While we talk a lot about new markets and the status of China Hong Kong and Russia, let’s not forget that Japan, Mexico and Canada account for the lion’s share of US pork exports — 68.8 per cent of value and 63.6 per cent of volume through July .
Russia leads the pack in terms of year on year growth but we all know that is beside the point for several reasons. First, it is caused by shipments to Russia being near nill in 2013. Second, Russia’s embargo to retaliate for Ukraine related sanctions imposed by the US began in July and will have a huge impact on exports from August forward.

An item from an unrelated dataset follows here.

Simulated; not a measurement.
{"formula": "CaF2", "space_group": "Fm-3m", "property": "sound speeds, the Debye temperature, and rough estimates of the thermal conductivity", "method": {"name": "Christoffel's equation for sound, starting from the crystal as relaxed in vdW-DF2", "program": "VASP 6.6.1", "run_in": "vdW-DF2", "by_quantity": ["Debye temperature, longitudinal speed of sound, transverse speed of sound: vdW-DF2, from the elastic constants"], "in_general": "The elastic constants, from strained cells in the ground state's own method, give the speeds and the Debye temperature. Cahill's model gives the conductivity of a glass, and Slack's formula a rough one for the crystal, with no scattering calculated and the anharmonicity guessed from Poisson's ratio. In our test on 51 measured crystals, with r²SCAN's elastic constants, Slack's was typically off by a factor of 2.6, either way. The ground state's own program gives the stresses. Our own scripts fit the elastic constants to them, and apply the published formulas."}, "structure": {"cell": {"a": 5.543}, "sites": [["Ca", "4a", 0, 0, 0], ["F", "8c", 0.25, 0.25, 0.25]], "relaxed_in": "vdW-DF2", "starting_structure": "a measured one from the Crystallography Open Database"}, "values": {"longitudinal_sound_speed_of_a_polycrystal_in_km/s": 6.6, "shear_sound_speed_of_a_polycrystal_in_km/s": 3.58, "Debye_mean_of_the_sound_speeds_in_km/s": 3.96, "highest_sound_speed_in_any_direction_in_km/s": 7.16, "lowest_sound_speed_in_any_direction_in_km/s": 3.15, "acoustic_impedance_of_a_polycrystal_in_MRayl": 20.1, "Debye_temperature_from_the_elastic_constants_in_K": 487, "least_lattice_thermal_conductivity_at_300_K_by_Cahill's_model_in_W/(m_K)": 1.1, "lattice_thermal_conductivity_at_300_K_by_Slack's_formula_in_W/(m_K)": 12.2}, "notes_on_the_results": {"notes": ["Sound, from the elastic constants by VASP's vdW-DF2: in a polycrystal 6.60 km/s lengthwise and 3.58 in shear, from a bulk modulus of 80.7 GPa, a shear modulus of 39.0 GPa and a density of 3.05 g/cm³. Its acoustic impedance is 20.1 MRayl.", "The three waves' speeds in km/s are 7.16, 3.15 and 3.15 along a. Over all directions they range from 3.15 to 7.16.", "Debye temperature: 487 K, from a mean speed of 3.96 km/s, which is over the single crystal's directions and weights the slowest waves most.", "Cahill's model gives 1.10 W/(m K) at 300 K for the conductivity that its lattice would have as a glass, which is roughly the least that it could have.", "Slack's formula gives 12 W/(m K) at 300 K, for 3 atoms in the primitive cell and a Grüneisen parameter of 1.72, which is only guessed from Poisson's ratio, 0.29. No scattering of phonons was calculated."]}, "run_times": {"this_calculation": ["The learned potential PET-OMat, finite-difference Hessian to precondition DFT's relaxation, 2 runs (3 atoms): 9 s each on 4 vCPUs (AMD EPYC).", "VASP, vdW-DF2 relaxation in a fixed cell for the elastic constants, 2 runs (3 atoms, 432 k-points, 3 steps): 53 to 54 s each on 16 vCPUs (AMD EPYC).", "Together these used 30 vCPU-minutes."]}}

China Hong Kong slipped to number six in the rankings in July with shipments falling 49 per cent short of last year’s level in volume and 53 per cent short in value. The year to date figures are still close to one year ago but those were significantly higher than in 2013 as late as March before falling sharply from April forward. Ample domestic supplies and resulting low domestic prices have left US product in a touch competitive spot.
South Korea continues to grow. July shipments were up 23 per cent in volume and 64 per cent in value. Year to date pork cut exports to Korea stand 29 per cent higher than last year. The value of those shipments is up 52 per cent.
Colombia, Australia and Philippines have slowly but steadily become very important markets for US pork. Australia has actually taken more product in terms of both volume and value this year than has Russia — and without all of the drama! Colombia is the clear leader among growth markets with July purchases up 28 per cent in volume and 68 per cent in value and YTD purchases up 77 per cent in volume and 97 per cent in value.
Bottom Line: US pork exports have performed remarkably well given this year’s price scenario. One cloud on the horizon is the rising US dollar. Dollar Index futures are up over 6 per cent since early May.